In "The Reconstruction of Poland and the Near East" Herbert Adams Gibbons, author of "The New Map of Europe" discusses one of the most poignant and pressing of the postbellum problems which will engage whatever conference of diplomats assembles to draw the new map of Europe and to adjust the conflicting claims of the great and little Powers. Mr. Gibbons's presentation of this subject is marked by the same force and lucidity which characterized his earlier work. The history of Poland, during the century since its rights were guaranteed by the Congress of Vienna, has been one of persecution and perfidy on the part of the signatory Powers, and it would be hard to determine which of the three, Prussia, Russia, or Austro-Hungary, has been most guilty. Mr. Gibbons reviews this history, trenchantly and illuminatingly, and forecasts the adjustments which must be made if the Poles, sturdy and liberty-loving, are to come to their rights at last. The controlling principle of such adjustments, he insists, must be that formulated by President Wilson in his address to the Senate last January, that "No peace can last or ought to last which does not recognize and

accept the principle that governments derive all their just powers from the consent of the governed, and that no right anywhere exists to hand peoples about from potentate to potentate as if they were property." The Century Co.

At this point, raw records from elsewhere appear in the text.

Ir₃Au (space group R3̄m)
functional: r2SCAN+SOC
N(E) within ~0.2 eV of E_F: 0.898 states/eV per atom
Fermi-surface average of v_F: 4.866 10⁵ m/s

1. La2MnNbO6 (P21/c): r2SCAN+U magnetization M 0.4 Bohr magnetons per atom
2. TeOBr2Cl2 (P1): r²SCAN clamped-ion permittivity ε∞ computed with the r2SCAN functional 4.16
3. Li4PdPt2O8 (#12): r²SCAN volumetric mass density 6.91 g/cm^3, energy above the convex hull of competing phases 40 meV per atom, atomization energy per atom 4.23 eV per atom
4. CaMnPH (#129): r2SCAN+rVV10 formation energy -0.9 eV per atom
5. CrN (chromium mononitride) (#11): r²SCAN magnetization M 0.0 Bohr magnetons per atom
6. Li2MgSiO4 (lithium magnesium orthosilicate) (#31): HSE calculated smallest direct band-gap energy Eg,dir 6.84 eV
7. VRuAs (#129): r²SCAN largest atomic magnetic moment 1.64 Bohr magnetons, saturation magnetization 0.00 T, magnitude of the spin polarization at the Fermi level 0.0 %, min(E_non-FM) − EFM -87.4 meV per magnetic atom
8. Nd4O5(O2)2 (C2/m): r2SCAN+rVV10 (remark: 4f moments left out) magnetization M 0.0 Bohr magnetons per atom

[PBE+D3(BJ)] orthorhombic distrontium silicide (Pnma), (010) facet, film thickness 7.7 Å: surface energy = 0.92 J/m2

| Crystal | Symmetry | System | Theory | Computed band gap [eV] |
|---|---|---|---|---|
| trigonal La2Ga2ZnCd | P-3m1 | - | HSE06 | 0.00 |
| monoclinic HfTiGe2O8 | C2/m | using the HfSnGe2O8 cell parameters | MN15-L | 2.25 |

| Compound | Symmetry | System | Functional | Remark | Result |
|---|---|---|---|---|---|
| Ti₂MnRh₂AuAl₂ | P4̄m2 | - | r²SCAN | - | density of states within about 0.4 eV of the Fermi level 0.364 states/eV per atom |
| Hf | Im-3m | - | LDA (VWN) | - | density of states within about 0.4 eV of the Fermi level 1.913 states/eV per atom |
| La₂Ag₃GaAl₄ | P4̄m2 | neutral lanthanum-site vacancy, 30 atoms/cell | r²SCAN+SOC | - | density of states within about 0.4 eV of the Fermi level 0.456 states/eV per atom |
| MgGa5 | R32 | neutral Ga-on-Mg antisite, 24-atom cell | PBEsol | - | density of states within about 0.4 eV of the Fermi level 0.370 states/eV per atom |
| Sr₄Pt₃P | Pmm2 | hafnium atom occupying a strontium lattice site (next to 4 P and 3 Pt), substitution level 1/16 | PBEsol | - | density of states within about 0.4 eV of the Fermi level 0.401 states/eV per atom |
| MnFeCo₂ | I4̄m2 | neutral iron on the manganese site, 32 atoms/cell | HSE12 | - | density of states within about 0.4 eV of the Fermi level 0.191 states/eV per atom; spin polarisation near the Fermi level -15.97 %; net spin moment of the cell 81.76 μB; largest spin moment on one atom 3.858 μB |
| ZrCu₂Ga | Fm3̄m | silicon atom occupying a gallium lattice site, substitution level 1/8 | LDA | - | density of states within about 0.4 eV of the Fermi level 0.313 states/eV per atom |
| TiTaNbCo₉ | P4mm | neutral tantalum-site vacancy, 48 atoms/cell | r²SCAN | - | density of states within about 0.4 eV of the Fermi level 0.718 states/eV per atom; spin polarisation near the Fermi level -83.88 %; net spin moment of the cell 30 μB; largest spin moment on one atom 1.408 μB |
| Nb2Mn3Pd | P63/mmc | Ag substituting for Pd, 1 in 6 | r²SCAN | doubtful: the average over energy may be far from the value at the Fermi level itself, and can even change the other way | density of states within about 0.4 eV of the Fermi level 0.875 states/eV per atom |
| Hf₅Ti₂C₇ | P1̄ | neutral carbon self-interstitial, 42 atoms/cell | PBEsol | - | density of states within about 0.4 eV of the Fermi level 0.167 states/eV per atom |
| TiRhZn | P-3m1 | - | BEEF-vdW | - | density of states within about 0.4 eV of the Fermi level 0.615 states/eV per atom |
| RbLiHgF₆ | P312 | neutral fluorine self-interstitial, 27 atoms/cell | r²SCAN | - | density of states within about 0.4 eV of the Fermi level 0.408 states/eV per atom |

George Louis Beer, Lecturer in European History at Columbia University, is the author of a thoughtful and thought-compelling discussion of the future relations and joint international obligations of "The English-Speaking Peoples" (The Macmillan Co.). In an earlier volume-published ten years ago-Professor Beer suggested that it was easily conceivable that the political evolution of the next centuries might take such a course that the American Revolution would lose the significance now attached to it, and might appear merely as the temporary separation of two kindred peoples. It now seems probable that this change will not wait for centuries. It has been greatly hastened by the war, and by the alliance between Great Britain and the United States in the great fight for liberty, democracy and humanity. It is not likely that the ties thus formed will be soon or easily broken. That they may be strengthened as the years pass is a not unreasonable hope; and the discussion in the present volume of the simultaneous development of nationalism and internationalism among the English-speaking peoples, of the changes which have taken place in American foreign policy, of the conflict between German ambitions and the peace and well-being of England and America, of America's entrance into the war, of the essential unity and economic independence of the English-speaking peoples, and the possibilities of a community of policy in the future is at once illuminating and encouraging. Professor Beer's book deserves a wide and thoughtful reading.